- Try it:
According to the text segment on the cooling passageways of a tuyere, what controls the direction of the fluid coolant flow?

- Text segment:
*** Begin section ***
As may be more clearly seen in FIG. 3, body passageway 18 a has an inlet 19 a and an outlet 21 a and forms a separate path through the body 16 a of the tuyere while nose passageway 18 b suitably has an inlet 19 b and an outlet 21 b and is located as an annular passage at the nose 16 b of the tuyere 16 . The passageway 18 a is formed between inner and outer shells 50 , 52 of the body section 16 a by radial partitions 54 . The partitions 54 terminate alternately adjacent the outer shells 52 and an internal wall 56 concentric to the inner shell 50 to define a serpentine flow path circumferentially around the body section 16 a . The internal wall 56 and inner shell 50 define an annular return path for contra flow within the nose section 16 b.

The inlet 19 a of the body passageway 18 a is connected, by a supply conduit 24 , to a coolant source 22 which provides a fluid coolant via pump 23 for cooling the tuyere 16 . The outlet 21 a of the body passageway 18 a is connected by a pipe 23 to a valve assembly 25 comprising a three-way valve 28 and a two-way valve 38 , both controlled by an operating mechanism 41 . The coolant flows from the outlet 21 a to an input 26 of the three-way valve 28 which has two outputs 30 and 32 . One of the outputs 30 of the three-way valve 28 is connected by pipe 31 with the inlet 19 b of the nose passageway 18 b while the other output 32 is connected to a coolant discharge 34 which leads to a reservoir 35 . The direction of the fluid coolant flow is controlled by a rotatable valve member 33 .
*** End section ***
- Information supplied:
*** Begin section ***
Relaxed structures: RbSnInCl6

In RbSnInCl6, a fraction x of the Cl atoms was replaced by Br. Every composition used one cell of 9 atoms with 6 of these sites, and the atoms and the lattice relaxed.

RbSnInCl6 (P312), relaxed in PBEsol (our DFT code):
{"group": "P312", "cell": {"a": 7.037, "c": 6.988}, "sites": [["Cl", "6l", 0.0321, 0.3848, 0.2887], ["In", "1d", "1/3", "2/3", 0.5], ["Rb", "1a", 0, 0, 0], ["Sn", "1f", "2/3", "1/3", 0.5]]}

RbSnInCl6 (P312), relaxed in WC (Quantum ESPRESSO):
{"group": "P312", "cell": {"a": 7.045, "c": 7.094}, "sites": [["Cl", "6l", 0.0319, 0.3842, 0.2915], ["In", "1d", "1/3", "2/3", 0.5], ["Rb", "1a", 0, 0, 0], ["Sn", "1f", "2/3", "1/3", 0.5]]}

RbSnInCl6 (P312), relaxed in optPBE-vdW (VASP):
{"group": "P312", "cell": {"a": 7.197, "c": 6.688}, "sites": [["Cl", "6l", 0.032, 0.3895, 0.2747], ["In", "1d", "1/3", "2/3", 0.5], ["Rb", "1a", 0, 0, 0], ["Sn", "1f", "2/3", "1/3", 0.5]]}

RbSnInCl6 (P312), relaxed in HISS (our DFT code):
{"group": "P312", "cell": {"a": 7.088, "c": 7.057}, "sites": [["Cl", "6l", 0.0351, 0.3861, 0.2932], ["In", "1d", "1/3", "2/3", 0.5], ["Rb", "1a", 0, 0, 0], ["Sn", "1f", "2/3", "1/3", 0.5]]}

RbSnInCl6 (P312), relaxed in vdW-DF-cx (SIESTA):
{"group": "P312", "cell": {"a": 7.16, "c": 6.641}, "sites": [["Cl", "6l", 0.031, 0.3921, 0.2721], ["In", "1d", "1/3", "2/3", 0.5], ["Rb", "1a", 0, 0, 0], ["Sn", "1f", "2/3", "1/3", 0.5]]}

RbSnInBr2Cl4 (C2), relaxed in r2SCAN (our DFT code):
{"group": "C2", "cell": {"a": 7.54, "b": 11.693, "c": 7.183, "beta": 94.76}, "sites": [["Br", "4c", 0.2399, 0.3186, 0.2448], ["Cl", "4c", 0.157, 0.4881, 0.6886], ["Cl", "4c", 0.1862, 0.1817, 0.6947], ["In", "2b", 0, 0.3257, 0.5], ["Rb", "2a", 0, 0.0255, 0], ["Sn", "2b", 0, 0.6719, 0.5]]}

RbSnInBr2Cl4 (C2), relaxed in HISS (our DFT code):
{"group": "C2", "cell": {"a": 7.384, "b": 12.062, "c": 7.211, "beta": 93.39}, "sites": [["Br", "4c", 0.2389, 0.8206, 0.7386], ["Cl", "4c", 0.1504, 0.4835, 0.6914], ["Cl", "4c", 0.1767, 0.1877, 0.695], ["In", "2b", 0, 0.3286, 0.5], ["Rb", "2a", 0, 0.0222, 0], ["Sn", "2b", 0, 0.6657, 0.5]]}

RbSnInBr2Cl4 (C2), relaxed in HSE06 (our DFT code):
{"group": "C2", "cell": {"a": 7.376, "b": 12.217, "c": 7.257, "beta": 93.2}, "sites": [["Br", "4c", 0.233, 0.8201, 0.7357], ["Cl", "4c", 0.1486, 0.4827, 0.6936], ["Cl", "4c", 0.1763, 0.1891, 0.6961], ["In", "2b", 0, 0.3294, 0.5], ["Rb", "2a", 0, 0.0219, 0], ["Sn", "2b", 0, 0.6649, 0.5]]}

RbSnInBr4Cl2 (C2), relaxed in WC (Quantum ESPRESSO):
{"group": "C2", "cell": {"a": 7.151, "b": 12.736, "c": 7.359, "beta": 92.72}, "sites": [["Br", "4c", 0.1163, 0.5124, 0.2785], ["Br", "4c", 0.1461, 0.807, 0.2781], ["Cl", "4c", 0.1923, 0.174, 0.31], ["In", "2b", 0, 0.6642, 0.5], ["Rb", "2a", 0, 0.0188, 0], ["Sn", "2b", 0, 0.3303, 0.5]]}

RbSnInBr4Cl2 (C2), relaxed in optPBE-vdW (VASP):
{"group": "C2", "cell": {"a": 7.329, "b": 12.945, "c": 7.041, "beta": 91.8}, "sites": [["Br", "4c", 0.1179, 0.5119, 0.2662], ["Br", "4c", 0.1526, 0.8055, 0.2617], ["Cl", "4c", 0.1996, 0.176, 0.2965], ["In", "2b", 0, 0.6653, 0.5], ["Rb", "2a", 0, 0.0176, 0], ["Sn", "2b", 0, 0.3304, 0.5]]}

RbSnInBr4Cl2 (C2), relaxed in HISS (our DFT code):
{"group": "C2", "cell": {"a": 7.19, "b": 12.808, "c": 7.339, "beta": 92.64}, "sites": [["Br", "4c", 0.1173, 0.5138, 0.2807], ["Br", "4c", 0.1446, 0.8063, 0.2799], ["Cl", "4c", 0.196, 0.1734, 0.3122], ["In", "2b", 0, 0.6642, 0.5], ["Rb", "2a", 0, 0.0182, 0], ["Sn", "2b", 0, 0.3305, 0.5]]}

RbSnInBr4Cl2 (C2), relaxed in HSE06 (our DFT code):
{"group": "C2", "cell": {"a": 7.237, "b": 12.861, "c": 7.384, "beta": 92.54}, "sites": [["Br", "4c", 0.1166, 0.5132, 0.2806], ["Br", "4c", 0.1465, 0.8061, 0.2797], ["Cl", "4c", 0.1966, 0.1742, 0.3114], ["In", "2b", 0, 0.6643, 0.5], ["Rb", "2a", 0, 0.0185, 0], ["Sn", "2b", 0, 0.3304, 0.5]]}

RbSnInBr4Cl2 (C2), relaxed in vdW-DF-cx (SIESTA):
{"group": "C2", "cell": {"a": 7.26, "b": 12.891, "c": 6.949, "beta": 91.7}, "sites": [["Br", "4c", 0.1126, 0.5122, 0.2621], ["Br", "4c", 0.1552, 0.8032, 0.2576], ["Cl", "4c", 0.199, 0.1777, 0.2938], ["In", "2b", 0, 0.6655, 0.5], ["Rb", "2a", 0, 0.0172, 0], ["Sn", "2b", 0, 0.331, 0.5]]}

RbSnInBr5Cl (P1), relaxed in HISS (our DFT code) (doubtful: the cells may differ in a second way, such as a distortion that only some of them made, so their differences needn't come from the stated change):
9
Lattice="7.3143 -0.0274 -0.1631 -3.6807 6.3961 0.0654 -0.1639 -0.0189 7.2342" pbc="T T T"
Rb 3.493 6.339 0.189
Br -1.555 2.644 2.044
Br 2.023 3.735 1.988
Br -0.723 6.298 1.972
Sn 3.601 2.086 3.677
In -0.073 4.27 3.679
Cl 1.211 5.975 4.926
Br 0.808 2.271 5.118
Br -2.268 4.575 5.085

RbSnInBr5Cl (P1), relaxed in HSE06 (our DFT code) (doubtful: the cells may differ in a second way, such as a distortion that only some of them made, so their differences needn't come from the stated change):
9
Lattice="7.3745 -0.0258 -0.1651 -3.7095 6.4157 0.0704 -0.1645 -0.0143 7.3594" pbc="T T T"
Rb 3.518 6.366 0.114
Br 2.049 3.822 2.042
Br -0.805 6.303 2.037
Br -1.519 2.603 2.109
Sn 3.626 2.095 3.73
In -0.072 4.282 3.725
Cl 1.148 6.047 5.019
Br 0.902 2.324 5.217
Br -2.265 4.491 5.208

RbSnInBr6 (P312), relaxed in PBEsol (our DFT code):
{"group": "P312", "cell": {"a": 7.367, "c": 7.341}, "sites": [["Br", "6l", 0.0284, 0.383, 0.2842], ["In", "1d", "1/3", "2/3", 0.5], ["Rb", "1a", 0, 0, 0], ["Sn", "1f", "2/3", "1/3", 0.5]]}

RbSnInBr6 (P312), relaxed in WC (Quantum ESPRESSO):
{"group": "P312", "cell": {"a": 7.373, "c": 7.502}, "sites": [["Br", "6l", 0.0281, 0.3813, 0.2886], ["In", "1d", "1/3", "2/3", 0.5], ["Rb", "1a", 0, 0, 0], ["Sn", "1f", "2/3", "1/3", 0.5]]}

RbSnInBr6 (P312), relaxed in optPBE-vdW (VASP):
{"group": "P312", "cell": {"a": 7.548, "c": 7.101}, "sites": [["Br", "6l", 0.028, 0.387, 0.2714], ["In", "1d", "1/3", "2/3", 0.5], ["Rb", "1a", 0, 0, 0], ["Sn", "1f", "2/3", "1/3", 0.5]]}

RbSnInBr6 (P312), relaxed in HISS (our DFT code):
{"group": "P312", "cell": {"a": 7.417, "c": 7.466}, "sites": [["Br", "6l", 0.0313, 0.3833, 0.2902], ["In", "1d", "1/3", "2/3", 0.5], ["Rb", "1a", 0, 0, 0], ["Sn", "1f", "2/3", "1/3", 0.5]]}

RbSnInBr6 (P312), relaxed in HSE06 (our DFT code):
{"group": "P312", "cell": {"a": 7.459, "c": 7.509}, "sites": [["Br", "6l", 0.0303, 0.3841, 0.2897], ["In", "1d", "1/3", "2/3", 0.5], ["Rb", "1a", 0, 0, 0], ["Sn", "1f", "2/3", "1/3", 0.5]]}

RbSnInBr6 (P312), relaxed in vdW-DF-cx (SIESTA):
{"group": "P312", "cell": {"a": 7.489, "c": 7.005}, "sites": [["Br", "6l", 0.0275, 0.3908, 0.2678], ["In", "1d", "1/3", "2/3", 0.5], ["Rb", "1a", 0, 0, 0], ["Sn", "1f", "2/3", "1/3", 0.5]]}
*** End section ***
- Exercise solution:
A rotatable valve member 33.